Wednesday, Jan 17, 2007
Opinion  XML
email this
print this

Court order shows how deeply DOT rot permeates

“ABSURD,” the word chosen by the unanimous S.C. Supreme Court, is a good description of the interpretation legislators dreamed up when they decided to thumb their noses at the law they wrote limiting transportation commissioners to “one consecutive term.”

“Arrogant,” “out-of-control,” “presumptuous” and, of course, “wasteful” would be good descriptions of the Transportation Commission itself, which voted last year to squander tax dollars defending the legislative abuses that the court so summarily rejected last week.

All that makes “naive” or “ludicrous” or perhaps “outrageous” beyond words” rather good descriptions of the very idea that the Legislature can transform the Transportation Department by nipping around the edges, particularly if that nipping retains an appointment role for these same law-defying legislators.

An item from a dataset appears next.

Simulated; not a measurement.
{"formula": "Co2Sb3Te", "space_group": "Pm", "property": "electric field gradients and quadrupole couplings", "method": {"name": "r²SCAN", "program": "dft", "known_error": "In our tests on 74 crystals, 83 quadrupole couplings of various elements lay typically 10% from the measured ones, and within 25% four times in five, though small ones can be far off."}, "notes": ["The gradients are for atoms at rest. Vzz is the tensor's principal value of largest size. A coupling is the size of eQVzz/h, for the isotope's tabulated quadrupole moment Q (Stone, IAEA, INDC(NDS)-0833, 2021). A site's number counts its element's sites in the structure's order.", "Spin–orbit coupling is left out, which can move the gradients at and beside Sb and Te. In our tests it moved some heavy elements' by next to nothing, and Bi's in Bi₂Se₃ by over half.", "The remaining notes are on the crystal's structure and ground state.", "r²SCAN puts the magnetic metals Cr, Fe and Co too low in energy beside many of their compounds, so this crystal's energy above the hull may be too high."], "caution": "Some of these results are doubtful; see the notes after them.", "values": {"sites": {"Co1": {"Vzz_1e21_V_per_m2": -3.12, "asymmetry": 0.13, "isotope": "59Co", "quadrupole_coupling_size_MHz": 31.7, "highest_NQR_line_MHz": 6.79}, "Co2": {"Vzz_1e21_V_per_m2": -0.99, "asymmetry": 0.9, "isotope": "59Co", "quadrupole_coupling_size_MHz": 10.0, "highest_NQR_line_MHz": 1.96}, "Sb1": {"Vzz_1e21_V_per_m2": -14.8, "asymmetry": 0.23, "Vzz_axis": "towards a neighbouring Co", "isotope": "121Sb", "quadrupole_coupling_size_MHz": 195, "highest_NQR_line_MHz": 57.8}, "Sb2": {"Vzz_1e21_V_per_m2": -15.4, "asymmetry": 0.16, "Vzz_axis": "towards a neighbouring Co", "isotope": "121Sb", "quadrupole_coupling_size_MHz": 202, "highest_NQR_line_MHz": 60.3}, "Sb3": {"Vzz_1e21_V_per_m2": 28.3, "asymmetry": 0.49, "Vzz_axis": "at 79° to its shortest bond (to Co)", "isotope": "121Sb", "quadrupole_coupling_size_MHz": 372, "highest_NQR_line_MHz": 107}, "Te": {"Vzz_1e21_V_per_m2": 11.6, "asymmetry": 0.17}}}, "structure": {"cell": {"a": 5.341, "b": 3.672, "c": 6.284, "beta": 90.59}, "sites": [["Co", "1a", 0, 0, 0], ["Co", "1b", 0.4959, 0.5, 0.4974], ["Sb", "1a", 0.2087, 0, 0.6397], ["Sb", "1a", 0.7869, 0, 0.358], ["Sb", "1b", 0.719, 0.5, 0.8531], ["Te", "1b", 0.2887, 0.5, 0.1357]], "relaxed_in": "r²SCAN", "starting_structure": "a guess, made by putting other elements into another crystal's structure, and relaxing or resizing it with learned potentials"}, "ground_state": {"method": "r²SCAN", "program": "dft", "energy_above_hull_meV_per_atom": 18, "magnetic_order": "none"}, "notes_on_the_results": {"notes": ["By Löwdin's projections, Sb1's p orbital along the axis of Vzz holds 1.21 electrons, and the two across it 1.08 each on average; Sb2's p orbital along the axis of Vzz holds 1.21 electrons, and the two across it 1.07 each on average; Sb3's p orbital along the axis of Vzz holds 0.93 electrons, and the two across it 1.18 each on average. These counts move charge from anions to cations, so they compare only between sites with like neighbours, and to about 0.03 electron. In our tests such counts followed large changes of a gradient, but not always those of about 10%.", "At Co1, Co2 and Te, a coarser mesh of k-points may change the gradient by up to a quarter, or by 0.04 × 10²¹ V/m² where it is small.", "Where the asymmetry is near 1, Vzz's sign and axis say little."]}, "run_times": {"this_property": ["r²SCAN single point with electric field gradients, 2 runs (6 atoms): 31 s (1,440 k-points) and 64 s (3,168 k-points) on 16 vCPUs (AMD EPYC).", "r²SCAN single point (6 atoms, 700 k-points): 81 s on 4 vCPUs (AMD EPYC).", "Together these used 31 vCPU-minutes."]}}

It’s getting hard to keep up with all the outrages at the Transportation Department, so a recap is in order: In 1993, the last time the Legislature pretended to reform the state’s least accountable agency, it passed a law that prohibited lawmakers from appointing a commissioner for “more than one consecutive term.”

It took less than a decade for some lawmakers to start ignoring that law, and by 2005 half the district commissioners were serving a second consecutive term.

This absurdity very likely would have spread to the entire board had Greenville good-government gadfly Ned Sloan not launched another of his famous lawsuits, this one asking simply that the Legislature either obey the law as written or else change it. The lawsuit named the three illegal commissioners as defendants, but its target clearly was the Legislature; it just as clearly was not the Transportation Department or the board itself, which had no say in whom legislators appointed.

But members of the Transportation Commission, like members of its predecessor Highway Commission, have been more mindful of their own petty prerogatives than the taxpayers’ money, and visions of their own lifetime appointments no doubt danced in the heads of even the three serving legally. So our profligate, self-serving transportation commissioners voted to use public money to defend the three individuals Mr. Sloan sought to have removed from among them.

Meanwhile, over at the State House, some legislators were defending their illegal appointments by claiming, with straight faces, that “one consecutive term” actually means two terms in a row. That’s the defense that the high court appropriately called “absurd.” In addition to referring legislators to the dictionary, the court suggested that anyone who read the statute that way would have to argue that governors could serve three consecutive terms, since the constitution limits them to “two successive terms.”

It is against that backdrop that we hear a growing chorus of legislators insisting that, yes, of course, they intend to reform the Transportation Department — as long as they get to define “reform” in much the same way they defined “consecutive.”

The Transportation Department has been a political playground for decades, infested with a pervasive cultural rot that has survived at least one half-hearted attempt at reform, and surely will survive another. Anything less than actual reform — which at a minimum means it is accountable to the governor and individual legislators can no longer secretly pull strings as a matter of course — is a complete and total waste of time, and a fraud upon the public.